Vacuum residue (VR) is the most complex component of crude oil. Due to the special structure of heavy subfractions, physical aggregation and chemical coking reactions easily occur through molecular force, which affects the normal processing. Therefore, in-depth study and analysis of their composition, structure and association behaviours are particularly important. In view of the shortcomings of the traditional separation method in terms of separation accuracy, mainly including the purification of asphaltenes and the poor separation of resins. In this paper, a reasonably improved separation method is adopted, and the multi-stage asphaltene extraction and the multi-stage silica gel coupling separation are carried out innovatively, which achieves a high yield of 99% while ensuring the separation accuracy.

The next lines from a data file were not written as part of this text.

* SiO$_2$(101) surface (α-cristobalite) bearing 4.9 OH/nm² as single silanols, reaction O-AlMe2* + O → O-AlMe(CH2)* + OH (hydrogen abstraction by a radical; following O-H* + AlMe3 → O-AlMe2* + CH4; the grafted Al is bonded to one O and one OH of the surface), in-plane supercell area 1.63 nm²: RPBE//r2SCAN+rVV10 (remark: not checked against measurements; its electronic state is in doubt) ΔE$_{rxn}$ from the separated reactants to the adsorbed products, prior to desorption -0.55 eV, desorption energy of the gaseous product 0.26 eV
* amorphous 1:1:2 indium-gallium-zinc oxide, O atom (neighbours Ga at 1.87 Å (which has 4 O), Zn at 1.91 Å (4 O), Ga at 2.01 Å (5 O); 3.15 Å from the defect) at an O vacancy (charge +1; the missing O was bonded to 1 In and 2 Zn; nearest metals Zn at 1.7 Å, Zn at 2.2 Å, In at 2.2 Å, Zn at 2.8 Å and In at 3.2 Å): HSE06 on r2SCAN geometries (remark: a learned potential made the glass; it may ionize in a larger cell; this form is never the stable one in HSE06) l = 0 component of the spin population in the atom's PAW augmentation sphere 0.004 electrons, p-electron spin moment of the atom within its PAW sphere 0.020 electrons
* Σ43 (335)[1-10] symmetric tilt grain boundary in rock-salt TiC: DFT-PBEsol (remark: not checked against measurements) GB energy 1.938 J/m2
* pre-reactive complex in the gas-phase reaction of HfCl$_4$ with HOSiH$_2$OSiH$_2$OH to give Hf(OSiH$_2$OSiH$_2$OH)Cl$_3$ and HCl, singlet; path: direct proton transfer from the second OH; second reactant: a molecular model of a pair of neighbouring silanols; surface modeled: silica: ωB97X-D3(BJ) Hf–Cl separation for the bond that undergoes scission in the reaction 2.43 Å, bond order (Mayer) of the Hf–Cl bond broken on going from reactants to products 0.90, H–O separation for the bond that undergoes scission in the reaction 0.97 Å, bond order (Mayer) of the H–O bond broken on going from reactants to products 0.89, distance between the Hf and O atoms that become bonded in the reaction 2.32 Å, Mayer bond order (MBO) of the Hf–O bond created during the reaction 0.34
* conversion of CH$_3$C(O)OOH and GeHF(GeH$_3$)$_2$ to CH$_3$COOH and GeF(OH)(GeH$_3$)$_2$ in an aqueous medium, un-ionized molecules at 1 M in pure water, without explicit solvation: ωB97M-V/SMD//B3LYP-D4 (remark: checked against only a few measurements) G(products) − G(reactants) at 25 °C -379.3 kJ mol⁻¹, reaction energy (electronic, no ZPE or thermal corrections) -388.7 kJ mol⁻¹
* α-gallium nitride, ruthenium atom occupying a gallium lattice site (Ru$_{Ga}$): DD-RSH-CAM (remark: a charge may not be stable; a lower state may be missing; a further charge may be stable) highest stable charge q 3 e
* protolytic elimination of HCl from TiCl$_4$ + H$_2$O$_2$ to form Ti(OOH)Cl$_3$ in the gas phase: ωB97M-V//ωB97X-D3(BJ) (remark: this method missed its lab check on transition metals' reaction enthalpies) ΔH$_{rxn}$ at 298 K -11.7 kJ mol⁻¹, Gibbs free energy of reaction at 100 °C and 1 bar -10.4 kJ mol⁻¹, Gibbs free energy of reaction at 200 °C and 1 bar -10.2 kJ mol⁻¹, Gibbs free energy of reaction at 300 °C and 1 bar -10.2 kJ mol⁻¹, Gibbs free energy of reaction at 400 °C and 1 bar -10.3 kJ mol⁻¹
* amorphous 5:1:3 indium-gallium-zinc oxide, Zn atom (bonded to 5 O; 3.33 Å from the defect) at interstitial H (charge -1; as H on metal; nearest metals In at 1.9 Å, In at 1.9 Å, In at 2.5 Å, In at 2.8 Å and Zn at 3.3 Å): LAK on r2SCAN geometries (remark: such values missed their lab check; a learned potential made the glass; usually not the lowest form at this charge) ⁶⁷Zn quadrupolar coupling constant C_Q -23.6 MHz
Simulation summary

tetragonal magnesium bismuth oxide Mg4Bi2O (I4/mmm)
functional: HSEsol
volume per atom: 19.8 Å3/atom

rhombohedral sodium rhodium fluoride NaRhF6 (R-3), -2.4% biaxial strain in the (0001) plane, other dimensions held
functional: DFT-PBEsol
remark: without LO-TO splitting
highest Γ-point phonon frequency: 642 cm⁻¹

InGaAl2O6 (R-3)
functional: DFT-PBEsol
frequency of the lowest Γ-point optical mode (negative values denote imaginary frequencies): 119.7 cm⁻¹
relative permittivity εr (electronic contribution, averaged over directions): 3.767
average lattice thermal conductivity at 300 K: 9.194 W/(m·K)
lattice contribution to the thermal conductivity normal to the c axis at 300 K: 10.20 W/(m·K)
lattice thermal conductivity κL along c at 300 K: 7.184 W/(m·K)
lattice thermal conductivity (κxx + κyy + κzz)/3 at 300 K with one isotope per element: 9.213 W/(m·K)

orthorhombic barium aluminum silicide Ba2AlSi (Amm2)
functional: PBEsol+D3(BJ)
mean density of states in a window of roughly ±0.2 eV centred on EF: 0.846 states/eV per atom
mean magnitude of the group velocity on the Fermi surface: 2.225 10⁵ m/s

orthorhombic MgLi2SiSe4 (Pmn21)
functional: DFT-PBEsol
incompressibility: 36 GPa

rhombohedral ordered Sn0.25Ge0.125Si0.625 (R3m)
functional: DFT-PBEsol
incompressibility: 71 GPa

Ta4CN (C2/m)
functional: revTPSS
mean density of states in a window of roughly ±0.2 eV centred on EF: 0.377 states/eV per atom

tetragonal SrCu2GeSi (I4mm), on the lattice of SrAg2GeSi
functional: HISS
calculated VBM–CBM gap: 0.00 eV

trigonal K-Pb-Sn-Bi compound K2PbSnBi2 (P3m1)
functional: PET-OMat-S (machine-learned potential)
remark: without LO-TO splitting
highest Γ-point phonon frequency: 133 cm⁻¹

tetragonal Ag-Cu-Zn compound AgCuZn2 (I-4m2)
functional: SCAN
mean density of states in a window of roughly ±0.2 eV centred on EF: 0.224 states/eV per atom
mean magnitude of the group velocity on the Fermi surface: 12.64 10⁵ m/s

monoclinic ordered LiAlSe1.5Te0.5 (C2)
functional: rMGGAC
conduction-band effective mass: 0.40 m_0

tetragonal Sc-Hf-Cu compound Sc4HfCu (P4/mmm)
functional: hybrid DFT (HSE06)
calculated VBM–CBM gap: 0.00 eV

DFT results

## brownmillerite Sr2In2O5 in Ima2, -1.6% uniaxial strain along [100]
DFT-r2SCAN results
remark: without LO-TO splitting
highest optical phonon frequency at Γ: 677 cm⁻¹

## Z-phase TaCrN in P4/nmm, -0.5% biaxial strain in the (100) plane
HISS results
remark: without LO-TO splitting
highest optical phonon frequency at Γ: 640 cm⁻¹

## K3ScNb2O8 in P-3m1
DFT-r2SCAN results
remark: without LO-TO splitting
highest optical phonon frequency at Γ: 900 cm⁻¹

## Sr2Se3 in I41md, on the lattice of Ba2Se3
SOGGA results
remark: without LO-TO splitting
highest optical phonon frequency at Γ: 249 cm⁻¹

## MoSiGe in #153, +0.75% biaxial strain in the (0001) plane
DFT-HSE06 results
remark: without LO-TO splitting
highest optical phonon frequency at Γ: 370 cm⁻¹

## TeSe2 in #12, +1% uniaxial strain along [001]
optB86b-vdW results
remark: doubtful: it relaxed to a cell whose proportions differ from the given one's by over 8%; without LO-TO splitting
highest optical phonon frequency at Γ: 168 cm⁻¹

## Cd5HgTe6 in #156
DFT-r2SCAN results
remark: without LO-TO splitting
highest optical phonon frequency at Γ: 159 cm⁻¹

## Na2BaP2 in I4/mmm
PET-OMAD-S (machine-learned potential) results
remark: without LO-TO splitting
highest optical phonon frequency at Γ: 407 cm⁻¹

## cinnabar (HgS) in P3221
r²SCAN+D3(BJ) results
remark: without LO-TO splitting
highest optical phonon frequency at Γ: 341 cm⁻¹
experiment: highest zone-centre phonon = 347.6 cm⁻¹ (cinnabar, powder, Raman spectroscopy)

## Sn3Pb3Si2 in #156
MACE-MPA-0 (machine-learned potential) results
remark: without LO-TO splitting
highest optical phonon frequency at Γ: 338 cm⁻¹

## Ag2CdGeS4 in #82, +2.25% biaxial strain in the (001) plane, other dimensions held
DFT-HSE06 results
remark: without LO-TO splitting
highest optical phonon frequency at Γ: 359 cm⁻¹

## In4GaAs3Sb2 in #160
optB88-vdW results
remark: without LO-TO splitting
highest optical phonon frequency at Γ: 207 cm⁻¹

## La3Y2LuSb3As3 in Cm
MACE-MPA-0 (machine-learned potential) results
remark: without LO-TO splitting
highest optical phonon frequency at Γ: 167 cm⁻¹

## Al4P3Sb in #38
DFT-PBEsol results
remark: without LO-TO splitting
highest optical phonon frequency at Γ: 427 cm⁻¹

## MgHfPd2 in #225
AM05 results
remark: without LO-TO splitting
highest optical phonon frequency at Γ: 272 cm⁻¹

## Rh3Ag2Sb in P-3m1, -1.2% biaxial strain in the (0001) plane
PET-OMAD-S (machine-learned potential) results
remark: without LO-TO splitting
highest optical phonon frequency at Γ: 229 cm⁻¹

## CdZn2STe2 in I-4m2
DFT-HSE06 results
remark: without LO-TO splitting
highest optical phonon frequency at Γ: 256 cm⁻¹

## Sr2MoWO6 in #2
DFT-r2SCAN results
remark: without LO-TO splitting
highest optical phonon frequency at Γ: 717 cm⁻¹

## ScNi4Ga in #65
DFT (LDA) results
remark: without LO-TO splitting
highest optical phonon frequency at Γ: 387 cm⁻¹

## Ti2InSb3 in #115
DFT-PBEsol results
remark: without LO-TO splitting
highest optical phonon frequency at Γ: 245 cm⁻¹

## BaCdGaGe2 in #119
DFT-PBEsol results
remark: without LO-TO splitting
highest optical phonon frequency at Γ: 194 cm⁻¹

## Cu2TiTe3 in #44
SevenNet-0 (machine-learned potential) results
remark: without LO-TO splitting
highest optical phonon frequency at Γ: 225 cm⁻¹

## CdZn3S4 in P3m1
DFT-PBEsol results
remark: without LO-TO splitting
highest optical phonon frequency at Γ: 341 cm⁻¹

## Sn5GeSe6 in #12
DFT-PBEsol results
remark: without LO-TO splitting
highest optical phonon frequency at Γ: 145 cm⁻¹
When Ge3Sb2S6 [R3m] is calculated with r²SCAN+rVV10 (remark: without LO-TO splitting), the highest Γ-point phonon frequency is 319 cm-1.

Computed values

ordered In₀.₅Ga₀.₅P₀.₅As₀.₅ (Pmm2), (001) in-plane biaxial strain of -1.6% by HSE06 hybrid DFT => cell volume per atom 23.8 Å³ per atom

First-principles data

With PBEsol, we obtain for La3Si in P42/n a bulk modulus K of 46 GPa.
Calculations on spinel ZnGa2O4 with r²SCAN+rVV10 yield a bulk modulus K of 202 GPa. When it is measured, the bulk modulus is 233 GPa (spinel).
With r2SCAN, we obtain for YTa2N4 in Pnma a bulk modulus K of 244 GPa.
With r2SCAN, we obtain for tetragonal Rb2BaTa2O7 in I4/mmm, No. 139 a bulk modulus K of 97 GPa.
With r2SCAN, we obtain for Mn4Fe2Ga3 in P-3m1 a bulk modulus K of 97 GPa.
With r2SCAN, we obtain for cubic Cu3PSe4 in P-43m, No. 215 a bulk modulus K of 72 GPa.
With PBEsol, we obtain for tetragonal TaSe4 in P4/mcc, No. 124 a bulk modulus K of 55 GPa.
Calculations on trigonal LiScTe2 in P-3m1, No. 164 with r²SCAN+rVV10 yield a bulk modulus K of 39 GPa.
With PBEsol, we obtain for cubic ThCu4Au in F-43m, No. 216 a bulk modulus K of 146 GPa.
With r2SCAN, we obtain for orthorhombic Sr3Rh2Sn2 in Pbcm, No. 57 a bulk modulus K of 55 GPa.
With r2SCAN, we obtain for spinel HgAl2S4 a bulk modulus K of 88 GPa.
Calculations on Mn3O2(BO3) in Pbam with r²SCAN+U yield a bulk modulus K of 162 GPa.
DFT results

We ran SCAN on ordered Hf₀.₅Zr₀.₅O₂ [Cmmm] (remark: doubtful: it includes the strain energy of another functional's geometry) and found that its relative energy vs. the Pban polymorph is 19.40 meV/atom.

Computed values

When hexagonal MoNiP (No. 189) is calculated with r²SCAN, the crystal density is 8.47 g/cc, the decomposition energy (negative if stable) is -46 meV atom⁻¹, the cohesion energy is 5.14 eV/atom and the density of states at the Fermi level is 0.79 per eV per atom. Experiment gives it a density of 8.26 g/cm³ (ordered Fe2P (C22) type, measured density).
We ran GGA-PBE on tetragonal B2H2O4Si (No. 122) and found that its crystal density is 0.75 g/cc, its decomposition energy (negative if stable) is 42 meV atom⁻¹ and its cohesion energy is 5.56 eV/atom.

The samples were characterized by elemental analysis (EA), gel permeation chromatography (GPC), Fourier-transform infrared spectroscopy (FT-IR), hydrogen nuclear magnetic resonance spectroscopy (¹H-NMR), X-ray photoelectron spectroscopy (XPS), X-ray diffraction (XRD), and scanning electron microscope (SEM) to study their structural characteristics and association behaviours. The results show that the main forms of heteroatoms in asphaltene and resin surface are C-O-C, C-OH, pyridine, pyrrole, and thiophene, and the content of these substances is higher in asphaltene. Compared with resins, asphaltenes contain a more peri-condensed aromatic structure and shorter alkyl substituent side chains. By studying the hydrogen bond and acid–base interaction, it is found that asphaltene and resin mainly contain OH-OH, OH-π, and OH-ether O, of which the content of OH-OH is the highest. Asphaltene and resin have more neutral and basic substances. These hydrogen bonds and acid–base interactions caused by heteroatoms are the main forces for the association of the heavy subfractions of the VR.